From You Got Anything Stronger? by Gabrielle Union
It’s a hell of an opener. A wild and depressing reminder that American style anti-Blackness has migrated across the globe.
Don’t you worry, though. Union’s book is not all traumatic events and social justice treatises. “Thanksgiving” is a hilarious recount of a family get together that ends with hella hijinks, all because of a freezer full of limoncello:
“We were all on Ten immediately. Like the alcohol gods had snapped their fingers on Mount Olympus and said ‘Let’s watch them get really f***ed up.’”
From You Got Anything Stronger? by Gabrielle Union
Luster by Raven Leilani
I read Luster because a review said it was hot and also it was on Obama’s 2020 fave books list.

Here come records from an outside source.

{"formula": "deuterium dissolved in a dilute Ir–Ru alloy (220 ppm Ru) at 530 °C", "xc": "LDA", "Em [eV]": 0.476, "binding energy to the trap [eV]": 0.0791, "log10 of the effective Sieverts' constant in mol m⁻³ Pa^−0.5": -4.66, "log₁₀ of the gas permeability in mol/(m·s·Pa^(1/2))": -14.53}
{"formula": "cubic perovskite rubidium magnesium chloride", "xc": "r2SCAN", "net spin moment [μB/atom]": 0.00}
{"formula": "YTaON2", "sg": "Ama2", "xc": "TASK", "calculated smallest vertical gap minus fundamental gap at the TASK level [eV]": 0.63}
{"formula": "NbRuP", "sg": "#62", "xc": "r2SCAN", "net spin moment [μB/atom]": 0.00}
{"formula": "gamma-SnF2", "sg": "P41212", "xc": "optB86b-vdW", "density [g/cm^3]": 4.87, "E_compound − E_competing phases [meV per atom]": -36, "expt.": "SnF2 (monoclinic, C2/c): density 4.875 g/cm³ (single crystal, 293 K, X-ray)"}
{"formula": "NaAlTi2GeO8", "sg": "Cm", "xc": "r2SCAN", "formation energy per atom [eV atom⁻¹]": -2.81}
{"formula": "CaAu₂", "sg": "#74", "xc": "r²SCAN+rVV10", "formation energy per atom [eV atom⁻¹]": -0.72}
{"formula": "Pb2TeO5", "sg": "C2/c", "case": "(100) surface", "xc": "r²SCAN+rVV10", "surface energy σ [J/m²]": 0.51}
{"formula": "orthorhombic lanthanum tantalate", "xc": "r2SCAN", "density [g/cm^3]": 7.76, "E_compound − E_competing phases [meV per atom]": 6}
{"formula": "magnesium gallium selenide (MgGa₂Se₄)", "sg": "#166", "xc": "HSE06+D3", "atomic volume [Å³/atom]": 23.1}
{"formula": "KWO₃", "sg": "#221", "xc": "r2SCAN", "atomic volume [Å³/atom]": 12.1}
{"formula": "NpGe₃", "sg": "#123", "case": "(111) surface", "xc": "RPBE", "hydrogen adsorption energy calculated with the RPBE functional [eV]": 0.24, "RPBE Ead(CO) [eV]": -0.69, "difference in adsorption energy (H minus CO) calculated with the RPBE functional [eV]": 0.94}
{"formula": "La₅Si₃", "sg": "#140", "xc": "PBE", "net spin moment [μB/atom]": 0.00}
{"formula": "CsCl-type IrAl", "case": "(110) surface", "xc": "r²SCAN+rVV10", "surface energy σ [J/m²]": 2.27}
{"formula": "RbAgH2", "sg": "I-42d", "xc": "r2SCAN", "atomic volume [Å³/atom]": 17.5}
{"formula": "NiAs-type IrSb", "xc": "r2SCAN", "density [g/cm^3]": 13.34, "E_compound − E_competing phases [meV per atom]": 95, "E_coh per atom [eV atom⁻¹]": 5.07, "electronic DOS g(EF) [per eV per atom]": 0.45}
{"formula": "PbThI₆", "sg": "#11", "case": "thallium substitutional on lead", "xc": "r²SCAN+rVV10", "room-temperature emission bandwidth [eV]": 0.50, "total Huang-Rhys (HR) factor of the defect centre": 64.9}
{"formula": "thallium(I) oxide (Tl₂O)", "sg": "#164", "xc": "r²SCAN+rVV10", "atomic volume [Å³/atom]": 22.8, "expt.": "Tl2O (R-3m): volume 22.51 Å³/atom (diffraction)"}
{"formula": "Ir2Si", "sg": "Pnma", "xc": "r2SCAN", "atomic volume [Å³/atom]": 13.4}
{"formula": "LaPtGe", "sg": "I41md", "xc": "r2SCAN", "density [g/cm^3]": 9.76, "E_compound − E_competing phases [meV per atom]": -68, "E_coh per atom [eV atom⁻¹]": 5.70, "electronic DOS g(EF) [per eV per atom]": 0.55}
{"formula": "TaVO5", "sg": "P4/nmm", "xc": "PBEsol", "density [g/cm^3]": 5.63}
{"formula": "NpOSe", "sg": "#129", "case": "face: (0 0 1)", "xc": "r²SCAN, with faces that PET-OMat relaxed and DFT didn't", "formation energy of a 5 nm nanoparticle (slabs relaxed with an MLIP only) [eV atom⁻¹]": -2.668}
{"formula": "K₃ScBr₆", "sg": "#146", "xc": "r²SCAN+rVV10", "calculated bandgap energy [eV]": 3.88}
{"formula": "PrGaO3", "sg": "Imma", "xc": "r2SCAN", "formation energy per atom [eV atom⁻¹]": -2.90}
{"formula": "Th₂Os₂I", "sg": "#187", "xc": "PBE", "net spin moment [μB/atom]": 0.00}
{"formula": "BaLa₂C₆", "sg": "#69", "xc": "r²SCAN+rVV10", "formation energy per atom [eV atom⁻¹]": -0.24}
{"formula": "Ba₂Rh₅B₄", "sg": "#69", "xc": "r2SCAN", "atomic volume [Å³/atom]": 15.1}
{"formula": "Be₃BN₃", "sg": "#173", "xc": "HSE06", "calculated direct band gap [eV]": 5.29}
{"formula": "Ba₂PtH", "sg": "#164", "xc": "r²SCAN+rVV10", "formation energy per atom [eV atom⁻¹]": -0.59}
{"formula": "Tl₂PdSe₂", "sg": "#65", "xc": "r²SCAN+rVV10", "atomic volume [Å³/atom]": 25.6}
{"formula": "aluminum vanadate (AlVO₄)", "sg": "#12", "xc": "r²SCAN+rVV10", "density [g/cm^3]": 3.73, "E_compound − E_competing phases [meV per atom]": -28, "E_coh per atom [eV atom⁻¹]": 6.24}
{"formula": "CsBa₂Au₅Sn", "sg": "#156", "case": "(0001) surface, different surface termination", "xc": "PBE", "surface energy σ [J/m²]": 0.34}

My online copy is full of highlights of passages that made me pause and marvel with rueful recognition. In the following one-two punch, the main character has just had an accident involving her bike and the cheesecake she was delivering to a customer. Then she gets a text from her beau requesting a p-pic:
“As I watch my roommate leave, the idea that I have a p***y seems preposterous.… I rinse the cheesecake from my hair and get back out on my route, where the men who line the street remind me that technically yes, I do have a p***y, and that I will live with the terror of protecting it for the rest of my life.”
from Luster by Raven Leilani
Beautiful writing, evocative journey. In the vein of fiction that leans literary, the story is not so much about character development as it is about how the protagonist views the world and her plight.
The Other Black Girl by Zakiya Dalila Harris

I read The Other Black Girl during the height of its publication back in June. It gave me flashbacks to working in an office. Can’t even go to the kitchen to get a desperately needed cup of coffee without being waylaid by interrupters and saboteurs. It all seems benign and unintentional, or is it?
“Nella offered up one more laudatory phrase regarding the mug and, as Hazel turned to doctor her tea, a brief goodbye. She needed every second of the remaining three minutes to prepare for her phone call.
from The Other Black Girl by Zakiya Dalila Harris
She’d started to make a subtle run for it when she heard Hazel say something else.
Nella paused mid-step, considering her options. She was far enough away to pretend that she hadn’t heard Hazel speak. But she had.”
All I can say about this book without giving too much away is that it is a damning indictment of how the effects of racial oppression and microaggressions are pernicious, pervasive, and inescapable.
What stand out books did you read in 2021?